Italian industrialist Michele Ferrero passed away last week, at age 89. See his obituary on the New York Times. Though Italians are not very friendly either to entrepreneurship or to businesses generally, the country is home to many great entrepreneurs. Ferrero was one of the greatest, as was acknowledged by Bill Emmott in his book on “Good Italy, Bad Italy”.

Mr Ferrero lived a very private life and gave almost no interviews, but he is a household name to Italians, for he invented some marvels of a modern capitalist economy, such as Nutella and Mon Cheri. He was also a marketing genius. In the late Sixties, when supermarkets were finally starting to take root in Italy too, he thought of placing mono-dose sweets next to the cashiers, so that young kids, typically bored at doing shopping with moms and pops, could ask a reward for their patience in the form of a Kinder Egg (long banned in the United States).

Ferrero is now a massive private company, that sweetens the life of millions all over the world. Mr Ferrero was brilliant in making once-expensive luxury goods such as chocolate (think about Despina in “Così fan tutte”, mischievously trying the chocolate drink she was meant to prepare for her mistresses!) available at a low price for the masses. In a way, his entrepreneurial story epitomises a point about capitalism that was made time and time again by Ludwig von Mises:

Capitalism is not simply mass production, but mass production to satisfy the needs of the masses. The arts and crafts of the good old days had catered almost exclusively to the wants of the well-to-do. But the factories produced cheap goods for the many. All the early factories turned out was designed to serve the masses, the same strata that worked in the factories. They served them either by supplying them directly or indirectly by exporting and thus providing for them foreign food and raw materials. This principle of marketing was the signature of early capitalism as it is of present-day capitalism.
The employees themselves are the customers consuming the much greater part of all goods produced. They are the sovereign customers who are “always right.” Their buying or abstention from buying determines what has to be produced, in what quantity, and of what quality. In buying what suits them best they make some enterprises profit and expand and make other enterprises lose money and shrink. Thereby they are continually shifting control of the factors of production into the hands of those businessmen who are most successful in filling their wants.
Under capitalism private property of the factors of production is a social function. The entrepreneurs, capitalists, and land owners are mandataries, as it were, of the consumers, and their mandate is revocable. (…) The market process is a daily repeated plebiscite, and it ejects inevitably from the ranks of profitable people those who do not employ their property according to the orders given by the public. But business, the target of fanatical hatred on the part of all contemporary governments and self-styled intellectuals, acquires and preserves bigness only because it works for the masses. The plants that cater to the luxuries of the few never attain big size.
(…) However, this unprecedented enrichment of the masses was merely a by-product of the Industrial Revolution. Its main achievement was the transfer of economic supremacy from the owners of land to the totality of the population. The common man was no longer a drudge who had to be satisfied with the crumbs that fell from the tables of the rich. The three pariah castes that were characteristic of the precapitalistic ages — the slaves, the serfs, and those people whom patristic and scholastic authors as well as British legislation from the 16th to the 19th centuries referred to as the poor — disappeared. Their scions became, in this new setting of business, not only free workers, but also customers.
(…). The consumer is king, is the real boss, and the manufacturer is done for if he does not outstrip his competitors in best serving consumers. (from Liberty and Property, II)

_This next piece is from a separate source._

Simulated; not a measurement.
{"formula": "Li3AgTh2Te6", "space_group": "C2/m", "property": "orbital make-up of the electronic states", "method": {"name": "r²SCAN+rVV10, with Löwdin's projections of the states", "program": "our DFT code", "known_error": "In our tests on 61 crystals, our DFT code and VASP agreed within 0.05 eV on a centre and 1 point on a share nine times in ten, but another choice of orbitals often changes a share by 10 to 60% of itself, and typically moves a centre by 0.1 eV, or by 0.3 for an early metal's d and 0.7 for a metal's p."}, "notes": ["Our DFT code projects the states on free atoms' orbitals, made orthogonal by Löwdin's method, and our own script averages over energy, so counts and shares are approximate.", "A shell's centre is the mean energy of the middle 80% of its filled states, over all its element's atoms, and its marks are the means around their 10% and 90% points. Its count includes its share of the bonds, so a formally empty shell has one too.", "Energies are from the valence-band top, and states are counted down to −12 eV, or −17 for Th 6d, Te 5s and Te 5p. A shell may have gaps between its marks, so its centre is a mean and needn't be a level. Weight in a distant band can pull a mark far out, and the centre too.", "The shares of the highest filled and the lowest empty state are means over any states that are degenerate with them. Those within 0.3 eV can differ, since a flatter band nearby can outweigh that state.", "In reality the 5f states of Th are much changed by spin–orbit coupling and by correlation, which are left out, so their figures are only a rough guide.", "The rest of the states lies in shells that aren't named, such as most elements' outer s, or in no orbital, as between the atoms. Most metals' empty p shells aren't projected on, so their neighbours' counts and shares take in part of that weight.", "The d shell of Th is wide enough to take in part of the neighbours' states, so its weight in the filled states can be too high.", "The f shell of Th is empty in the free atom, so its count is mixed in from other states, and its weight in the filled states depends much on the projection.", "r²SCAN puts the empty f levels of Th too low, so their share of the lowest empty states can be too high.", "These states are calculated without spin–orbit coupling, which would split Te 5p, Th 5f and Th 6d.", "The remaining notes are on the crystal's structure and ground state.", "r²SCAN+rVV10 puts Cu's and Ag's filled d levels too high, so such a compound's gap is typically 0.6 to 1.1 eV too narrow, and can close."], "structure": {"cell": {"a": 7.579, "b": 13.129, "c": 7.465, "beta": 109.8}, "sites": [["Li", "2a", 0, 0, 0], ["Li", "4g", 0, 0.3296, 0], ["Ag", "2d", 0, 0.5, 0.5], ["Th", "4h", 0, 0.1663, 0.5], ["Te", "4i", 0.2537, 0, 0.7624], ["Te", "8j", 0.2481, 0.166, 0.2416]], "relaxed_in": "r²SCAN+rVV10", "starting_structure": "a calculated one from the Alexandria database"}, "values": {"filled_shells": {"Ag 4d": {"electrons_per_atom": 9.9, "centre_eV": -3.44, "lower_mark_eV": -3.9, "upper_mark_eV": -2.1}, "Th 6d": {"electrons_per_atom": 2.4, "centre_eV": null, "lower_mark_eV": null, "upper_mark_eV": -1.2}, "Th 5f": {"electrons_per_atom": 0.6, "centre_eV": -1.3, "lower_mark_eV": -3.8, "upper_mark_eV": -0.4}, "Te 5s": {"electrons_per_atom": 1.7, "centre_eV": -10.44, "lower_mark_eV": -10.9, "upper_mark_eV": -9.1}, "Te 5p": {"electrons_per_atom": 4.7, "centre_eV": -2.06, "lower_mark_eV": -3.6, "upper_mark_eV": -0.7}}, "shares_within_0.3_eV_of_the_valence_band_top_percent": {"Te 5p": 75, "Ag 4d": 11, "Th 5f": 6, "Th 6d": 5, "Te 5s": 1, "the rest": 3}, "shares_within_0.3_eV_of_the_conduction_band_bottom_percent": {"Th 6d": 65, "Th 5f": 13, "Te 5p": 10, "the rest": 12}, "shares_of_the_highest_filled_state_percent": {"Te 5p": 73, "Th 5f": 12, "Ag 4d": 10, "Th 6d": 4, "the rest": 1}, "shares_of_the_lowest_empty_state_percent": {"Th 6d": 75, "Te 5p": 9, "Th 5f": 5, "Ag 4d": 1, "the rest": 10}}, "ground_state": {"method": "r²SCAN+rVV10", "program": "our DFT code", "energy_above_hull_meV_per_atom": 42, "magnetic_order": "none"}, "notes_on_the_results": {"notes": ["Part of Th 6d lies far down, among the s bands, which pull its lower mark down to −9.6 eV, and can pull its centre too, which comes out at −3.12 eV, so neither is given as a value."]}, "run_times": {"this_property": ["Our DFT code, r²SCAN+rVV10 single point with density of states (12 atoms, 4×4×4 k-mesh, 648-point k-mesh for the density of states): 57 s on 16 vCPUs (Intel Xeon)."]}}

In his last interview with Mario Calabresi, editor of the Italian daily “La Stampa”, Mr Ferrero made a similar point, explaining the secret of his career:

“My secret? To always behave differently from the others, keep the faith, hang tough, and always place Valeria front and center.”
-Valeria? “Valeria is the big boss, the CEO, she can decree your success or your demise, you have to show her respect, never letting her down, you need to deeply understand her.” –I stare at him, dumbfounded, and repeat my question: “But, excuse me, Signor Michele, who is Valeria?”
“Valeria is the mum shopping for groceries, the grandmother, the aunt, she is the consumer deciding each day what needs to be purchased. She is the one that decides that Wal-Mart is the biggest department store chain in the world, she decrees the success of an idea or of a product, and if one day she decides not to patronize you any more and she stops buying your wares, you’re done for. You’re done for without notice, because she does not send you a letter from her attorney to serve notice that she’s discontinuing a contract with you, she simply decided to shop someplace else, to cease buying your wares.”